I don’t know about you, but I find this line somewhat humorous.

Jesus Christ is risen from the dead,

death is conquered and the whole order of creation as we know it has been overturned,

and the writer feels it necessary to point out

that Jesus was able to get into the room, even though the doors were locked.

As though being raised from the dead was not enough,

we need the cherry on top.

We need to know that Jesus can walk through walls.

Spooky.

Seriously, though, it says something about John,

and it says something about us,

that in light of the resurrection,

we can still be impressed by someone

walking into a locked room.

We find ourselves surrounded by rules.

Big rules like the law of gravity and the speed of light.

Little rules like “don’t wash whites and coloreds at the same time.”

And everything in between.

I’m guessing that those are rules you never paired together before.

Am I right?

I put them together for a very important reason.

Our lives seem to be defined by the rules.

Some are so big that we never question them,

while others are so small that we get annoyed.

How many of you have gotten frustrated that you had to do two loads of laundry?

Or perhaps had to wait for a light to change?

Little rules.  Silly rules.

Still, we usually obey them even though we don’t absolutely have to.

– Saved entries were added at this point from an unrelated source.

{"compound": "indium monosulfide", "system": "nanosheet, two layers, parallel, S over S", "method": "PBE+D3(BJ)", "theoretical bandgap energy [eV]": 1.57}
{"compound": "TiGeO4", "space_group": "I-4m2", "system": "1 + 1 superlattice", "method": "GW (G0W0 from PBEsol)", "theoretical bandgap energy [eV]": 4.41}
{"compound": "tetragonal MgZnCd2O4", "space_group": "P-4m2, #115", "system": "2 + 2 superlattice", "method": "PBE", "theoretical bandgap energy [eV]": 0.36}
{"compound": "tin(IV) sulfide", "system": "nanosheet, two layers, turned 180°, S over Sn", "method": "HSE06", "theoretical bandgap energy [eV]": 2.28}
{"compound": "BiSbTe3", "system": "sheet", "method": "HSE06", "theoretical bandgap energy [eV]": 1.21}
{"compound": "In2AlGaN4", "space_group": "Pm", "system": "2 + 2 superlattice", "method": "rSCAN", "theoretical bandgap energy [eV]": 1.24}
{"compound": "tetragonal NaAgSe", "space_group": "P4/nmm, #129", "method": "PBE", "remark": "doubtful: so small a gap may close between the k-points", "theoretical bandgap energy [eV]": 0.04}
{"compound": "Cs2SnCdI6", "space_group": "P4/m", "method": "mBJ", "theoretical bandgap energy [eV]": 1.32}
{"compound": "CdZn3S2Te2", "space_group": "P3m1", "method": "B3LYP", "theoretical bandgap energy [eV]": 0.84}
{"compound": "hexagonal WMoS4", "space_group": "P-6m2, #187", "method": "PBE+D3(BJ)", "theoretical bandgap energy [eV]": 0.81, "lab value": "WMoS4 (alloy, P63/mmc): band gap 1.4 eV (photoluminescence at ambient conditions)"}
{"compound": "CrPCl", "system": "nanosheet, two layers, turned 180°, P over Cr", "method": "vdW-DF-C09", "theoretical bandgap energy [eV]": 0.00}
{"compound": "hexagonal KSnP", "space_group": "P6_3mc, #186", "method": "HSE06", "theoretical bandgap energy [eV]": 1.46}
{"compound": "trigonal SrMg2Bi2", "space_group": "P-3m1, #164", "method": "LDA", "theoretical bandgap energy [eV]": 0.36}
{"compound": "1T-hafnium disulphide", "method": "HSE06@PBE", "theoretical bandgap energy [eV]": 1.73, "lab value": "band gap 2.01 eV (CdI2-type layered hexagonal, single crystal, 300 K, optical absorption)"}
{"compound": "BTaO4", "space_group": "I41/amd", "method": "PBE0@PBE", "theoretical bandgap energy [eV]": 6.29}
{"compound": "CoNiSi2Ge2", "space_group": "P4/mmm", "system": "2 + 2 superlattice", "method": "r²SCAN", "theoretical bandgap energy [eV]": 0.00}
{"compound": "calcium chloride", "system": "nanosheet, two layers, turned 180°, Cl over Cl", "method": "r2SCAN+D3(BJ)", "theoretical bandgap energy [eV]": 6.18}
{"compound": "tetragonal Ba2F2BrCl", "space_group": "P4mm, #99", "system": "1 + 1 superlattice", "method": "PBEsol", "theoretical bandgap energy [eV]": 4.93}
{"compound": "hexagonal WMoN2", "space_group": "P6_3/mmc, #194", "method": "PBEsol", "theoretical bandgap energy [eV]": 0.00}
{"compound": "SnSSe", "system": "nanosheet, two layers, turned 180°, Se over S", "method": "HSEsol", "theoretical bandgap energy [eV]": 1.24}
{"compound": "trigonal CoNiCu", "space_group": "P3m1, #156", "method": "PBEsol", "theoretical bandgap energy [eV]": 0.00}
{"compound": "monoclinic Pb3CdTe2Se2", "space_group": "Cm, #8", "system": "1 + 1 superlattice", "method": "PBEsol", "theoretical bandgap energy [eV]": 0.47}
{"compound": "ZrAlFe4", "space_group": "F-43m", "system": "1 + 1 superlattice", "method": "LDA (VWN)", "theoretical bandgap energy [eV]": 0.00}
{"compound": "molybdenum ditelluride", "system": "nanosheet, two layers, turned 180°, Te over Mo", "method": "optB88-vdW", "theoretical bandgap energy [eV]": 0.97}
{"compound": "vacancy-ordered double perovskite cesium tin(IV) chloride", "method": "GW (G0W0 from PBE)", "theoretical bandgap energy [eV]": 5.15, "lab value": "band gap 3.9 eV (vacancy-ordered double perovskite)"}
{"compound": "trigonal Cd2STe", "space_group": "P3m1, #156", "method": "mBJ", "theoretical bandgap energy [eV]": 1.27}
{"compound": "InGaTe2", "system": "nanosheet, two layers, parallel, Te over a hollow", "method": "HSEsol", "theoretical bandgap energy [eV]": 1.45}
{"compound": "Al2MnNi", "space_group": "P4/mmm", "method": "PBE", "theoretical bandgap energy [eV]": 0.00}
{"compound": "WSeTe", "system": "nanosheet, two layers, parallel, Te over Se", "method": "HSE06@PBE", "theoretical bandgap energy [eV]": 1.34}
{"compound": "lead(II) selenide", "system": "nanosheet, two layers, parallel, Pb over a hollow", "method": "rVV10", "remark": "doubtful: the gap is so narrow that the bands may be crossed or inverted", "theoretical bandgap energy [eV]": 0.11}
{"compound": "C15 SrPt2", "method": "WC", "theoretical bandgap energy [eV]": 0.00, "lab value": "band gap 0 eV (C15, a metal, no gap)"}
{"compound": "trigonal AlGaSb2", "space_group": "P3m1, #156", "method": "rSCAN", "theoretical bandgap energy [eV]": 0.53}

How many of you have been frustrated over the speed of light?

Anyone work with Bose-Einstein condensates?

Quantum physicists?

No.

Perhaps we forget how much of a shock the resurrection was;

How much of a scandal.

You’ve heard the saying

Only two things are certain:

death and taxes.

April 15th was not that long ago, I know.

I think we forget that Jesus was truly human and as a human

Jesus overcame death.

Let me say it again.

Jesus overcame death.

I’m a scientist by training,

so I want to lay this one out in completely unambiguous terms.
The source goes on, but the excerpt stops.